Selected highlights of the second quarter and subsequent events

  • On May 13, 2014, UAA Korea Co. Ltd. repaid $1,019,159 (U.S.) ($1,109,146) of convertible notes issued on Jan. 17, 2014, with all accrued interest to the company.
  • On June 12, 2014, all shareholders of Spackman Entertainment Group Ltd. (SEGHK), including the company, exchanged all of their shares of SEGHK for a corresponding number of new shares of Spackman Entertainment Group Pte. Ltd., a Singapore entity formed for the purpose of listing, as part of the restructuring exercise for the initial public offering in Singapore, resulting in SEGHK becoming a wholly owned subsidiary of Spackman Entertainment Group Pte. Ltd. Prior to this share exchange, on April 25, 2014, SEGHK converted all its outstanding convertible notes in the amount of $1,385,421 ($1.5-million (U.S.)) at the conversion price of $1,000 (U.S.) resulting in the issuance of 1,500 new common shares of SEGHK, and SEGHK closed another round of pre-IPO financing by raising a total of $4,596,288 (U.S.) ($5,068,786) by way of a private placement to three investors by issuing 1,776 common shares at $2,588 (U.S.) per share.
  • On June 24, 2014, Spackman Entertainment Group Pte. Ltd. changed its name to Spackman Entertainment Group Ltd. as required by Singaporean regulations governing the conversion of a private company into a public company.
  • On June 24, 2014, the company appointed Alex Falconer as chief financial officer. Mr.
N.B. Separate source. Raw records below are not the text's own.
Q: What does ML-r²SCAN give for nickel-titanium-boron-phosphorus metallic glass (68 at.% Ni, 9 at.% Ti, 13 at.% B and 10 at.% P) (remark: a learned potential made the glass; the modulus is about 15% above a fully relaxed glass's)?
A: The E-modulus is 135 GPa.

Task: estimate the ML-r2SCAN+rVV10 result for amorphous Sr64B29Zn7 oxide (remark: a learned potential made the glass).
Answer: E-modulus 54 GPa

Task: estimate the ML-r2SCAN+rVV10 result for amorphous Cu63Hf37 oxide (remark: a learned potential made the glass).
Answer: E-modulus 103 GPa

Task: estimate the ML-r2SCAN+rVV10 result for a-P20.9Al10.8O68.4 (remark: a learned potential made the glass).
Answer: E-modulus 61 GPa

Q: What does ML-r2SCAN+rVV10 give for amorphous tin-silicon-tellurium-selenium (6 at.% Sn, 38 at.% Si, 52 at.% Te and 4 at.% Se) (remark: a learned potential made the glass)?
A: The E-modulus is 22.3 GPa.

Q: What does ML-r2SCAN+rVV10 give for a-Ge27.7Mg5Al2.8O64.5 (remark: a learned potential made the glass)?
A: The E-modulus is 64 GPa.

Q: What does ML-r2SCAN+rVV10 give for amorphous germanium-antimony-tellurium (12 at.% Ge, 8 at.% Sb and 80 at.% Te) (remark: a learned potential made the glass)?
A: The E-modulus is 19.8 GPa.

Task: estimate the ML-r2SCAN+rVV10 result for amorphous Ni94H6 at 2.259 g/cm³ (remark: a learned potential made the glass).
Answer: E-modulus 149 GPa

Q: What does ML-r2SCAN+rVV10 give for a-In19.8Ge11Sn5.9O63.4 (remark: a learned potential made the glass)?
A: The E-modulus is 101 GPa.

Task: estimate the ML-r2SCAN+rVV10 result for a-Al23.9Mg8.6Sc5.8Si2.9O58.8 (remark: a learned potential made the glass).
Answer: E-modulus 133 GPa

Task: estimate the ML-r2SCAN+rVV10 result for glassy Zr–Ti–O (18 at.% Zr, 15.3 at.% Ti and 66.7 at.% O) (remark: a learned potential made the glass).
Answer: E-modulus 133 GPa

Q: What does ML-r2SCAN+rVV10 give for amorphous Si95Pb5 oxide (remark: a learned potential made the glass)?
A: The E-modulus is 63 GPa.

Task: estimate the ML-r2SCAN+rVV10 result for amorphous Cr41In22Pt21Hf16 oxide (remark: a learned potential made the glass).
Answer: E-modulus 75 GPa

Task: estimate the ML-r2SCAN+rVV10 result for a-B24.7Ba13.4Si3.8O58.1 (remark: a learned potential made the glass).
Answer: E-modulus 43.2 GPa

Q: What does ML-r2SCAN+rVV10 give for a-Ti15.6Si11.1Al6.9B1O65.3 (remark: a learned potential made the glass)?
A: The E-modulus is 90 GPa.

Q: What does ML-r2SCAN+rVV10 give for amorphous Si80Nb15Ni5 oxynitride with 43% N (remark: a learned potential made the glass)?
A: The E-modulus is 134 GPa.

Q: What does ML-r2SCAN+rVV10 give for a-La29.4Nb6Si1.9O62.8 (remark: a learned potential made the glass)?
A: The E-modulus is 80 GPa.

Q: What does ML-r²SCAN give for amorphous Fe67B10Zr23 (remark: a learned potential made the glass; the modulus is about 15% above a fully relaxed glass's)?
A: The E-modulus is 120 GPa.

Q: What does ML-r2SCAN+rVV10 give for amorphous gallium-tellurium-selenium (8 at.% Ga, 66 at.% Te and 26 at.% Se) (remark: a learned potential made the glass)?
A: The E-modulus is 19.6 GPa.

Task: estimate the ML-r2SCAN+rVV10 result for amorphous Y36Sb27Te37 (remark: a learned potential made the glass).
Answer: E-modulus 43.0 GPa

Q: What does ML-r2SCAN+rVV10 give for amorphous Al11Si6Te72S11 (remark: a learned potential made the glass)?
A: The E-modulus is 20.1 GPa.

Q: What does ML-r2SCAN+rVV10 give for amorphous Ag66Hf21In13 oxide (remark: a learned potential made the glass)?
A: The E-modulus is 77 GPa.

Task: estimate the ML-r2SCAN+rVV10 result for a-B32.2Sr6.6In2.5O58.7 (remark: a learned potential made the glass).
Answer: E-modulus 49.3 GPa

Task: estimate the ML-r2SCAN+rVV10 result for a-Hf16Ca10.4Si8.6Sc2.2O62.8 (remark: a learned potential made the glass).
Answer: E-modulus 101 GPa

Falconer succeeds Kyoungwon Na, who continues to serve as the chief financial officer of SEGL. This restructuring of management was undertaken in advance of the planned listing of SEGL on the Catalist of the Singapore Exchange to avoid any potential conflicts of interest between the company and SEGL.
  • On July 3, 2014, SEGHK changed its name to Spackman Entertainment Group (H.K.) Ltd. in order to avoid confusion with SEGL, its parent company.
  • On July 11, 2014, SEGL registered its offer document and launched its initial public offering in Singapore.
  • On July 14, 2014, the company announced that Anthony Wei Kit Wong, who was elected a director of the company at the annual general meeting held June 12, 2014, and who is also a director of SEGL, had decided not to serve on the board of the company to avoid any potential conflicts of interest between the company and SEGL. The company intends to appoint a new independent director in the near future.
  • On July 18, 2014, the IPO placement was fully placed and closed, and SEGL sold 69.44 million shares, comprising 50 million new shares and 19.44 million existing shares at 26 Singapore cents (22 cents) per share, raising gross proceeds of $18.1-million (Singapore) ($15.8-million).
  • On July 22, 2014, the shares of SEGL commenced trading on the Catalist of the Singapore Exchange under the symbol 40E. The company owns 154.62 million shares, or 39.1 per cent, of SEGL.
  • On July 30, 2014, the company granted stock options to five directors of the company to acquire up to an aggregate of 8,745,000 common shares of SEGI under the company's stock option plan. The stock options are exercisable at a price of 13.5 cents per share and expire five years from the date of grant or earlier in accordance with the plan.